### What you have to do:
In the records below, find each line with the word "rhombohedral" and copy it.

### Provided material:
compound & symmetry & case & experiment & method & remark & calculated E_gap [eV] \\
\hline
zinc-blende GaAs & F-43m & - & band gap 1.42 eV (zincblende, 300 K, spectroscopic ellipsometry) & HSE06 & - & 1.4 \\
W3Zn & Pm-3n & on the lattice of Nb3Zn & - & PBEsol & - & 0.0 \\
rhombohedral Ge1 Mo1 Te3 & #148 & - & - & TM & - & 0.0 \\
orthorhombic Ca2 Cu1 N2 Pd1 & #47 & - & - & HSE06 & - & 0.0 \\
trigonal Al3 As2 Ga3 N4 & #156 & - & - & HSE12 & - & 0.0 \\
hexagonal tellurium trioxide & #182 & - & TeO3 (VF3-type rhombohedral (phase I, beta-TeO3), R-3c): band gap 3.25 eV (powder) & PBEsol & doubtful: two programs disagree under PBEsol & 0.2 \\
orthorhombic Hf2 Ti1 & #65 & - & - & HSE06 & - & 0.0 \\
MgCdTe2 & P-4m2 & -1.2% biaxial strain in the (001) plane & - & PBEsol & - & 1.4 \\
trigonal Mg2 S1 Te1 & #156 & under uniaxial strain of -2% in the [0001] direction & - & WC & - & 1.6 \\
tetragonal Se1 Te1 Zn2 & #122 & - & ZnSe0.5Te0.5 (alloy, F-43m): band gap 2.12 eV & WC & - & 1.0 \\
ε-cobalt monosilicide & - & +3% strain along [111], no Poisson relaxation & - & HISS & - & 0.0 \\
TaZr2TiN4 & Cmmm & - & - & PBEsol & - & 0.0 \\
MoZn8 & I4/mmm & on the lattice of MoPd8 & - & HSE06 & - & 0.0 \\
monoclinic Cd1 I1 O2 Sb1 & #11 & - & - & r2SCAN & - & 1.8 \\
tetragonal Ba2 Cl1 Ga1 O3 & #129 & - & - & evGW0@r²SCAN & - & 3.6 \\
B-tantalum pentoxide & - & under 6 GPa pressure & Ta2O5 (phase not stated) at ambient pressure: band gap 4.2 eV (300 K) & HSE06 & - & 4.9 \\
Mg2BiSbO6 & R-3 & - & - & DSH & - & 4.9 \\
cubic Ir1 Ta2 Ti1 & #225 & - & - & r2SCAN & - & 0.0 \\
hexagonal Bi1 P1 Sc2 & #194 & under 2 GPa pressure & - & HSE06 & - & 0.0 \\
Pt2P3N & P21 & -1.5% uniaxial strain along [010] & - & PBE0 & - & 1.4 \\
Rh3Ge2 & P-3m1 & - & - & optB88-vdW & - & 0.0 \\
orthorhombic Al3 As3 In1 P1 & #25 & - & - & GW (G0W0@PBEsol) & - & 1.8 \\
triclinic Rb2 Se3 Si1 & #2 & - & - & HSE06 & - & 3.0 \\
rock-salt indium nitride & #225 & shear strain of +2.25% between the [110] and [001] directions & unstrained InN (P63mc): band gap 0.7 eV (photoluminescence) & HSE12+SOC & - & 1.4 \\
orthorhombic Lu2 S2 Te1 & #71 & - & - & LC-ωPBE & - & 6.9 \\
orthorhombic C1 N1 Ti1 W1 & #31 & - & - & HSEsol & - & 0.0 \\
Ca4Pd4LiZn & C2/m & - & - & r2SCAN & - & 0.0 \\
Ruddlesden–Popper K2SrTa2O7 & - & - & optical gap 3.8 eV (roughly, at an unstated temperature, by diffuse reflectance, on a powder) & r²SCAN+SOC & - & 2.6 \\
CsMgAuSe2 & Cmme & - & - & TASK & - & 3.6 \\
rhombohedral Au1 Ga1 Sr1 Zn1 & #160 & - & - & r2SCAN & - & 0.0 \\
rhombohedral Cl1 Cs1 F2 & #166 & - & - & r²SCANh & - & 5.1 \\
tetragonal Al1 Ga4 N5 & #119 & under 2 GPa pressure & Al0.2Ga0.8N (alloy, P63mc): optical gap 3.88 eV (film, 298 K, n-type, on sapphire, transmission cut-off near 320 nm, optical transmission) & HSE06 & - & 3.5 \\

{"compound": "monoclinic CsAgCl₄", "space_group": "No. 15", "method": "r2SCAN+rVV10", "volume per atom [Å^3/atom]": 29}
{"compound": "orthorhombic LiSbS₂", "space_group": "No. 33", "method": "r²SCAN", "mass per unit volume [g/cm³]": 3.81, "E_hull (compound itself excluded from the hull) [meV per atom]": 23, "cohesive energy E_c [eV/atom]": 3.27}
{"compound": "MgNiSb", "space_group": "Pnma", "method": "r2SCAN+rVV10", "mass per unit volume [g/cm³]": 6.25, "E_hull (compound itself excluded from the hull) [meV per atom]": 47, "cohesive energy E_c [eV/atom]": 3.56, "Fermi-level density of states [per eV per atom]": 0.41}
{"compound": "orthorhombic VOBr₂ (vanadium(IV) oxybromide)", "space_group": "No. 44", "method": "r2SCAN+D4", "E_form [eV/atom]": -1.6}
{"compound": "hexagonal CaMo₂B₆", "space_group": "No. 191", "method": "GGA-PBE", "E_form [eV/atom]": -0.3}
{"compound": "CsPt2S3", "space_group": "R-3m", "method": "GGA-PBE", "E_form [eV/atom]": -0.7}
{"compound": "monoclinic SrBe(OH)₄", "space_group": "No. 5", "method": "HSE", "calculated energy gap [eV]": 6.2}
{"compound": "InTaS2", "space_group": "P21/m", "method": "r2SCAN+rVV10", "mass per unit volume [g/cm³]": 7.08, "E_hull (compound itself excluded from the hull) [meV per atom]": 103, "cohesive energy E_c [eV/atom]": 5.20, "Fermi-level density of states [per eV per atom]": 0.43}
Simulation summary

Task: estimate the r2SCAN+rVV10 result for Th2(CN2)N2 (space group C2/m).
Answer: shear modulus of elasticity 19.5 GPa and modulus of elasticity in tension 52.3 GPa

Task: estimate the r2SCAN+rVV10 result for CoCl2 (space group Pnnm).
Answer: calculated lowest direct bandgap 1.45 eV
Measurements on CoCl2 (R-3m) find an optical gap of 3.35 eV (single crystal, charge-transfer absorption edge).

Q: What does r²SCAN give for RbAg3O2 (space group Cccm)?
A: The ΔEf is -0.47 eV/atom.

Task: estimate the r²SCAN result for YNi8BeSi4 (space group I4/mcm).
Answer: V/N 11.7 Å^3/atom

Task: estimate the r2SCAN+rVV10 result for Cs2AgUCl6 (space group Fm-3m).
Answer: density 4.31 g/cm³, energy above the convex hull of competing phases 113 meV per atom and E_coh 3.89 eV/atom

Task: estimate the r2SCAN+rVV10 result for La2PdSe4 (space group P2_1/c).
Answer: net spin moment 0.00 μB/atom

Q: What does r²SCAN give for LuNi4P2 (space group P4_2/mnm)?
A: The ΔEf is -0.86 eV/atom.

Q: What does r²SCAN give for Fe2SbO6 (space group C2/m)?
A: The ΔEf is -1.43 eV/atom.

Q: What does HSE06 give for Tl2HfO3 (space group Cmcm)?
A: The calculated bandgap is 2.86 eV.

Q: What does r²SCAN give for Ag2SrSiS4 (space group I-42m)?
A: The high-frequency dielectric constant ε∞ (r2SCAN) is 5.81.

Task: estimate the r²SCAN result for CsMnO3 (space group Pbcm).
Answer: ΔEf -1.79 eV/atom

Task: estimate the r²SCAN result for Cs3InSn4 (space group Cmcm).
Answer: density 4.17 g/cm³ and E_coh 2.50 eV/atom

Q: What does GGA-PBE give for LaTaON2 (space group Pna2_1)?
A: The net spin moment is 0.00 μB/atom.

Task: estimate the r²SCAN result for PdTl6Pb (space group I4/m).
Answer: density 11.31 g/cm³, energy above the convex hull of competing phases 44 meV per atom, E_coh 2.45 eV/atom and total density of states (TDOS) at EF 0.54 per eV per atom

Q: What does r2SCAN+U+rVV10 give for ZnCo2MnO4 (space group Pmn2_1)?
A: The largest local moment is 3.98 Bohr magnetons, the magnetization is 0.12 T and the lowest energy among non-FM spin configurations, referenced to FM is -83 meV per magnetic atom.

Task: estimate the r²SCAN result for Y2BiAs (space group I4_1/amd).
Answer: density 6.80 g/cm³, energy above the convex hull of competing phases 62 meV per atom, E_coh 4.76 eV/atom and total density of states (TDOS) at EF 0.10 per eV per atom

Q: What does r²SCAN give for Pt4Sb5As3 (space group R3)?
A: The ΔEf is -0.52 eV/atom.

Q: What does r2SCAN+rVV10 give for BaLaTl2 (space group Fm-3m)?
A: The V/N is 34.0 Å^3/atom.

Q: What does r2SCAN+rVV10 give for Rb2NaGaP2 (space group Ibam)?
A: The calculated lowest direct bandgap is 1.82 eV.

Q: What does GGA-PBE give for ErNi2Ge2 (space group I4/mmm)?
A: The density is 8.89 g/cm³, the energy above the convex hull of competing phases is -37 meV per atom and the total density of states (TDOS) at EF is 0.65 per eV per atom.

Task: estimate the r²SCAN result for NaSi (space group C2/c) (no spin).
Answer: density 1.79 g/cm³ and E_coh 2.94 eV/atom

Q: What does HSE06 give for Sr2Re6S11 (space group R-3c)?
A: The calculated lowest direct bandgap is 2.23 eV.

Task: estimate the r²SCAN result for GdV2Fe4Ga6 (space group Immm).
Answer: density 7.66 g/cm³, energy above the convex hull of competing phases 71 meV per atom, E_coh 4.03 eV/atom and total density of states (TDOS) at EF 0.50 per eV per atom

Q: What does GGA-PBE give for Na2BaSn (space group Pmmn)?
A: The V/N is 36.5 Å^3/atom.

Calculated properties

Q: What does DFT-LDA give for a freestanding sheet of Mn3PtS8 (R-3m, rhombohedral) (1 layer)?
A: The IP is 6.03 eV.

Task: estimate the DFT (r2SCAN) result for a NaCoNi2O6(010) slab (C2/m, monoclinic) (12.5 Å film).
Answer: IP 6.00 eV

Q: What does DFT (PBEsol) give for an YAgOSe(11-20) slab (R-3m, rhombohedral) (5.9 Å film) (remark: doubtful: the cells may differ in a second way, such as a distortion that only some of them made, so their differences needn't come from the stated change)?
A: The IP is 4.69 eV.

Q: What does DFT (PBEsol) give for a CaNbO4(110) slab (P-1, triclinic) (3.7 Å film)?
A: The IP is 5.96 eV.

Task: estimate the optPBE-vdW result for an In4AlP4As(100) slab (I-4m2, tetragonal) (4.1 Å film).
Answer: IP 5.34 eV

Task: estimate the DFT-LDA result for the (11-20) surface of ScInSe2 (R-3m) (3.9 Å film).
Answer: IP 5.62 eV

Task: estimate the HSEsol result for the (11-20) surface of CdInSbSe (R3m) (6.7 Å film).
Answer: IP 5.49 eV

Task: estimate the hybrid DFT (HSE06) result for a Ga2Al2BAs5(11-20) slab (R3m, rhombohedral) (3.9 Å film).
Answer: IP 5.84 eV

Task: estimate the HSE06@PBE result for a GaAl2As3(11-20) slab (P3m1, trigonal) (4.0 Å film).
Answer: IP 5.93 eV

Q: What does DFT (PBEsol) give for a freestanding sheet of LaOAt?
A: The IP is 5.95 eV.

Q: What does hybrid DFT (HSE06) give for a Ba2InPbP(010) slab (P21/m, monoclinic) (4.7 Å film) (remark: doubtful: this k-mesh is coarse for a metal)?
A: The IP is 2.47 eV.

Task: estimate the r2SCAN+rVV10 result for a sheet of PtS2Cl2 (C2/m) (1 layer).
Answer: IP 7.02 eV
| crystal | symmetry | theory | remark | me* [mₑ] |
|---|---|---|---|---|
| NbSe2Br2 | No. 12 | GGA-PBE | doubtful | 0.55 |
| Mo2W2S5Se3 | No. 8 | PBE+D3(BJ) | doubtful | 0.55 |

### Reply to the task:
rhombohedral Ge1 Mo1 Te3 & #148 & - & - & TM & - & 0.0 \\
hexagonal tellurium trioxide & #182 & - & TeO3 (VF3-type rhombohedral (phase I, beta-TeO3), R-3c): band gap 3.25 eV (powder) & PBEsol & doubtful: two programs disagree under PBEsol & 0.2 \\
rhombohedral Au1 Ga1 Sr1 Zn1 & #160 & - & - & r2SCAN & - & 0.0 \\
rhombohedral Cl1 Cs1 F2 & #166 & - & - & r²SCANh & - & 5.1 \\
Q: What does DFT-LDA give for a freestanding sheet of Mn3PtS8 (R-3m, rhombohedral) (1 layer)?
Q: What does DFT (PBEsol) give for an YAgOSe(11-20) slab (R-3m, rhombohedral) (5.9 Å film) (remark: doubtful: the cells may differ in a second way, such as a distortion that only some of them made, so their differences needn't come from the stated change)?
Task: estimate the hybrid DFT (HSE06) result for a Ga2Al2BAs5(11-20) slab (R3m, rhombohedral) (3.9 Å film).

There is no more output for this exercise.